Instructions for the task:
Your answer must consist of exactly the lines below, starting with the line with "With DFT-PBEsol, we obtain for Al₃CuRuCo" and going on through the line with "With hybrid DFT (HSE06), we obtain for Ni", and nothing else.

Raw data:

========

With HSE06+D3(BJ), we obtain for TaSn₂Se₆ (space group R-3) a calculated band gap Eg of 0.0 eV.
With DFT-PBEsol, we obtain for neutral Cr on the Li site (Cr(Li)) in a sheet of CrLiBr₄ (supercell of 36 atoms) a total magnetization of the cell of 23 Bohr magnetons and a max. atomic spin moment ms of 3.285 Bohr magnetons.
With DFT-PBEsol, we obtain for Al₃CuRuCo (space group I4/mmm) (remark: doubtful: the average over energy may be far from the value at the Fermi level itself, and can even change the other way) a density of states N(E) averaged over approximately EF ± 0.4 eV of 0.358 states/eV per atom.
With hybrid DFT (HSE06), we obtain for Ni incorporated on the Si sublattice (Ni(Si)) (next to 6 Hf and 2 Si) in hafnium disilicide (space group C2/c) (1 of 20 replaced) an energy of substitution of -0.3 eV.
With DFT (r2SCAN), we obtain for Re incorporated on the Ge sublattice (Re(Ge)) in CoMn₂Ge (space group F-43m) (1 of 8 replaced) (remark: doubtful) a density of states N(E) averaged over approximately EF ± 0.4 eV of 0.640 states/eV per atom, a spin polarization near the Fermi level of -15.29 %, a total magnetization of the cell of 38 Bohr magnetons and a max. atomic spin moment ms of 3.722 Bohr magnetons.
With DFT-PBEsol, we obtain for ZrFeCo4 (space group F-43m) a density of states N(E) averaged over approximately EF ± 0.4 eV of 1.229 states/eV per atom, a spin polarization near the Fermi level of -61.88 % and a max. atomic spin moment ms of 2.751 Bohr magnetons.
With DFT (r2SCAN), we obtain for a neutral Au-on-Sc antisite (next to 6 Au, 2 Pt and 6 Sc) in Sc4PtAu3 (space group Pmmm) (32-atom cell) an average outward displacement of the defect's nearest neighbors of 0.038 Å and a largest host-atom relaxation distance of 0.511 Å.
With BEEF-vdW, we obtain for Al₂InB₂As₅ (space group R3m) (remark: doubtful: it includes the strain energy of another functional's geometry) a formation energy of 0.0 eV per atom.
With r2SCAN+SOC, we obtain for neutral Bi on the Ag site (Bi(Ag)) (site 5 of 7) in BiAg₁₄Au (space group Amm2) (32 atoms per supercell, pure elements as reference) (remark: doubtful: it includes the strain energy of another functional's geometry) an E_f of 0.5 eV.
Calculations on rhombohedral perovskite lanthanum gallium oxide with r2SCAN0 yield a calculated largest energy gap near the Fermi level of 6.726 eV and a calculated energy of the lowest unoccupied state relative to the highest occupied state of 6.726 eV. In the lab, LaGaO3 (Pnma) shows a band gap of 4.4 eV.
Calculations on CuPt₅W₄ (space group P4/mmm) with MACE-MPA-0 (machine-learned potential) yield a volume per atom of 15 Å³/atom.
With DFT-PBEsol, we obtain for PtPd2In (space group P4/mmm) an elastic stiffness constant C33 of 233.6 GPa, an elastic stiffness constant C44 of 88.97 GPa and a Hill-averaged Poisson ratio of 0.362.
Calculations on HoSI (space group Pmmn) with optPBE-vdW yield a net magnetization of 1.3 μB per atom.
With hybrid DFT (HSE06), we obtain for Ga incorporated on the Sn sublattice (Ga(Sn)) in SnSi₃CGe₃ (space group R3m) (1 of 4 replaced) a density of states N(E) averaged over approximately EF ± 0.4 eV of 0.097 states/eV per atom.
Calculations on MgBaSiS₄ (space group P2₁/m) with hybrid DFT (HSE06) yield a calculated largest energy gap near the Fermi level of 3.545 eV and a calculated energy of the lowest unoccupied state relative to the highest occupied state of 3.545 eV.
With DFT (r2SCAN), we obtain for a (11-20)-oriented Mo₃V₂Nb₄ surface (space group P-3m1) (thickness t = 6.7 Å) an avg. NN distance rNN of 2.648 Å, an extent of the slab's atomic coordinates along the surface normal of 4.563 Å and a shortest interatomic distance d_min of 2.558 Å.
Calculations on Mg2Ga2AlVS6Se2 (space group Cm) with DFT-PBEsol (remark: doubtful: the gap is so narrow that the bands may be inverted) yield an electron effective mass m* of 0.65 m_0.
With GLLB-SC, we obtain for Y₂C₃N₆ (space group C2/m) an electron effective mass m* of 0.94 m_0.
Calculations on a (001)-oriented CrWV₃ surface (space group C2/m) (thickness t = 5.8 Å) with r2SCAN+rVV10 yield a density of states N(E) averaged over approximately EF ± 0.2 eV of 1.096 states/eV per atom.
Calculations on a (010)-oriented Sr₄SSe₃ surface (space group P2/c) (thickness t = 8.7 Å) with PET-OMat-S (machine-learned potential) yield a surface energy per unit area of 0.7 J m⁻².
With r2SCAN+SOC, we obtain for Ge substituting for P in Sc6P2As3Sb (space group C2/m) (1 in 6) a density of states N(E) averaged over approximately EF ± 0.4 eV of 0.173 states/eV per atom.
With DFT-PBEsol, we obtain for PdTeI (space group P4₂/mmc) a density of states N(E) averaged over approximately EF ± 0.4 eV of 0.496 states/eV per atom.
With hybrid DFT (HSE06), we obtain for a (010)-oriented CdMgO₂ surface (space group Pmmn) (thickness t = 6.7 Å) an E_vac − E_CBM of 3.0 eV.
With DFT (r2SCAN), we obtain for Pt incorporated on the Rh sublattice (Pt(Rh)) in InRh₄NbMg₂ (space group P4/mmm) (1 of 16 replaced) a density of states N(E) averaged over approximately EF ± 0.4 eV of 0.367 states/eV per atom.
With DFT (r2SCAN), we obtain for a (11-20)-oriented Mg₂STe surface (space group R3m) (thickness t = 6.4 Å) a calculated band gap Eg of 3.0 eV.
Calculations on a (010)-oriented AuPd₂Ca₃ surface (space group Cmmm) (thickness t = 7.4 Å) with DFT (r2SCAN) yield a density of states N(E) averaged over approximately EF ± 0.2 eV of 0.405 states/eV per atom.
With SCAN+rVV10, we obtain for a (110)-oriented YSO surface (space group Cmce) (thickness t = 7.7 Å) a valence band maximum below the vacuum level of 4.7 eV.
Calculations on a (110)-oriented strontium tin oxide surface (space group Cmcm) (thickness t = 12.2 Å) with AM05 (remark: doubtful: it includes the strain energy of another functional's geometry) yield a surface energy per unit area of 1.1 J m⁻².
Calculations on In₄Se₃S (space group Pm) with HSE06+D3 yield a calculated band gap Eg of 1.4 eV.
Calculations on WTe₃O₁₂ (space group R-3) with MACE-MPA-0 (machine-learned potential) yield a polycrystalline transverse sound velocity of 3.804 km/s and an elastic Debye temperature θD of 536.4 K.
With OFR2, we obtain for IrTiSr (space group P4/nmm) a density of states N(E) averaged over approximately EF ± 0.4 eV of 0.899 states/eV per atom.
Calculations on a (11-20)-oriented Li₂TeF₆ surface (space group P-31m) (thickness t = 10.1 Å) with PET-MAD-S 1.6 (machine-learned potential) yield a surface energy per unit area of 0.3 J m⁻².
First-principles data

At the r2SCAN+U level, K3CdNi2F9 in P-3m1 shows a cell volume per atom of 14 A^3/atom.
At the r2SCAN meta-GGA level, Au6ZnGa2 in C2/m shows an EFG tensor eigenvalue V_zz for Zn of 8.21 ×10²¹ V/m², a Zn quadrupolar asymmetry parameter η_Q of 0.61, a Zn quadrupolar coupling constant C_Q (absolute value) of 24.2 MHz, a highest nuclear quadrupole resonance frequency of zinc of 6.84 MHz, an EFG tensor eigenvalue V_zz for Ga of 5.20 ×10²¹ V/m² and a Ga quadrupolar asymmetry parameter η_Q of 0.21.
At the r2SCAN meta-GGA level, Ba2EuNbO6 in C2/c, #15 shows a depth of the other spin channel's band edge below the valence band maximum of 0.72 eV and a fully spin-polarised energy range at the bottom of the conduction band of 2.44 eV.
According to r2SCAN+U+rVV10, Br2Cl4K2Ni in I4/mmm, #139 has a Ni quadrupolar coupling constant C_Q (absolute value) of 4.89 MHz, a highest nuclear quadrupole resonance frequency of nickel of 2.44 MHz, an EFG tensor eigenvalue V_zz for Br of 56.5 ×10²¹ V/m², a Br quadrupolar asymmetry parameter η_Q of 0.00, a Br quadrupolar coupling constant C_Q (absolute value) of 422 MHz and a highest nuclear quadrupole resonance frequency of bromine of 211 MHz.
At the r2SCAN meta-GGA level, Ti5Ta4W2 in P-1 shows an occupation n_3d per Ti atom of 2.9, a barycentre of the filled part of the Ti 3d band referenced to the Fermi energy of -1.20 eV, an occupation n_5d per Ta atom of 4.1, a barycentre of the filled part of the Ta 5d band referenced to the Fermi energy of -1.86 eV, an occupation n_5d per W atom of 5.1 and a barycentre of the filled part of the W 5d band referenced to the Fermi energy of -2.01 eV.
At the r2SCAN meta-GGA level, DyNi10Si2 in P4/nmm, #129 shows a ΔE_f of -0.4 eV/atom.
According to r2SCAN+U shifted to the HSE06 gap, Ge2MgNiO6 in C2/c, #15 has a refractive index n (λ → ∞) of 1.78, a high-frequency dielectric constant ε_∞ of 3.16, a refractive index at 589 nm of 1.81, a Δn(λ → ∞) of 0.040, a birefringence (λ = 589 nm) of 0.042 and an Abbe coefficient of 42.
According to HSE06 hybrid DFT, Ag3Cl2F6Zr in C2/m, #12 has a calculated bandgap energy of 0.0 eV.
At the r2SCAN+rVV10 level, Cl2I4K2Ti in C2/m, #12 shows an average electron effective mass of 2.00 m_0.
At the r2SCAN meta-GGA level, BaInPd in Pbcm, #57 shows a reflectance at 450 nm of 45 %, a reflectance at 550 nm of 60 %, a reflectance at 633 nm of 63 % and a reflectance at 650 nm of 63 %.
According to r2SCAN meta-GGA, Pd5Sc3Zn in P63/mcm, #193 has a cell volume per atom of 17 A^3/atom.
According to r2SCAN meta-GGA, AgLa3Pd8 in R3m, #160 has a reflectance at 450 nm of 51 %, a reflectance at 550 nm of 51 %, a reflectance at 633 nm of 53 % and a reflectance at 650 nm of 54 %.
At the r2SCAN meta-GGA level, OZr6 in P-31c, #163 shows a reflectance at 450 nm of 58 %, a reflectance at 550 nm of 59 %, a reflectance at 633 nm of 58 % and a reflectance at 650 nm of 58 %.
At the r2SCAN meta-GGA level, Bi5Nb2O12 in C2/m, #12 shows an EFG tensor eigenvalue V_zz for Nb of -6.58 ×10²¹ V/m², a Nb quadrupolar asymmetry parameter η_Q of 0.42, a Nb quadrupolar coupling constant C_Q (absolute value) of 50.9 MHz and a highest nuclear quadrupole resonance frequency of niobium of 8.36 MHz.
According to r2SCAN meta-GGA, Y6MnGe2S14 in P3 has a Pugh's ratio B/G of 2.12, a longitudinal wave speed c_L of 5.10 km/s, a S-wave velocity V_S of 2.74 km/s, an average speed of sound of 3.06 km/s, a Θ_D of 329 K and a minimum lattice thermal conductivity of 0.77 W m-1 K-1.
At the r2SCAN meta-GGA level, Ta3W in Pm-3n, #223 shows an EFG tensor eigenvalue V_zz for Ta of 23.6 ×10²¹ V/m², a Ta quadrupolar asymmetry parameter η_Q of 0.00, a Ta quadrupolar coupling constant C_Q (absolute value) of 1807 MHz, a highest nuclear quadrupole resonance frequency of tantalum of 387 MHz and an EFG tensor eigenvalue V_zz for W of 0.00 ×10²¹ V/m².
According to r2SCAN meta-GGA, HfNi2Sb2Sc in I-42d, #122 has a Hf quadrupolar coupling constant C_Q (absolute value) of 34.2 MHz, a highest nuclear quadrupole resonance frequency of hafnium of 7.33 MHz, an EFG tensor eigenvalue V_zz for Ni of 1.30 ×10²¹ V/m², a Ni quadrupolar asymmetry parameter η_Q of 0.97, a Ni quadrupolar coupling constant C_Q (absolute value) of 5.09 MHz and a highest nuclear quadrupole resonance frequency of nickel of 2.91 MHz.
According to r2SCAN+U, O6Ta2Ti in C2/m, #12 has an n-type DOS effective mass of 3.4 m_0, an effective density of states at the conduction band edge at 300 K of 1.6e+20 cm⁻³, a separation between the lowest conduction band and the next one of the same spin of 0.01 eV, an effective mass of a hole (m*_h) of 1.1 m_0, an effective hole mass for density of states calculations of 2.5 m_0 and a N_V (300 K) of 9.6e+19 cm⁻³.
According to r2SCAN+rVV10, LaNa3Sc2Se6 in C2/m, #12 has an occupation n_5d per La atom of 1.8, an occupation n_4f per La atom of 0.2, a lanthanum 4f band centre (filled states only, valence band top at zero) of -1.07 eV, an occupation n_3d per Sc atom of 1.6, an occupation n_4p per Se atom of 4.9 and a selenium 4p band centre (filled states only, valence band top at zero) of -1.72 eV.
At the r2SCAN+rVV10 level, Cs10I4O3 in I4/mmm, #139 shows a mean Bader atomic volume of cesium of 38.7 Å^3, a mean Bader atomic volume of oxygen of 19.6 Å^3 and a mean Bader atomic volume of iodine of 59.6 Å^3.
According to r2SCAN meta-GGA, O3SrZr in R-3, #148 has a 15 component of the elastic stiffness tensor in Voigt notation of 15.3 GPa.
According to r2SCAN meta-GGA, B4Bi2Cu5O14 in P-1, #2 has a bulk modulus B of 64 GPa.
According to r2SCAN meta-GGA, AlH6NaSr in F-43m, #216 has a highest nuclear quadrupole resonance frequency of hydrogen of 0.027 MHz.
At the r2SCAN meta-GGA level, AlC6Mn22 in Fm-3m, #225 shows a density of states at the Fermi level of 0.61 per eV per atom.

========

Result for this exercise:
With DFT-PBEsol, we obtain for Al₃CuRuCo (space group I4/mmm) (remark: doubtful: the average over energy may be far from the value at the Fermi level itself, and can even change the other way) a density of states N(E) averaged over approximately EF ± 0.4 eV of 0.358 states/eV per atom.
With hybrid DFT (HSE06), we obtain for Ni incorporated on the Si sublattice (Ni(Si)) (next to 6 Hf and 2 Si) in hafnium disilicide (space group C2/c) (1 of 20 replaced) an energy of substitution of -0.3 eV.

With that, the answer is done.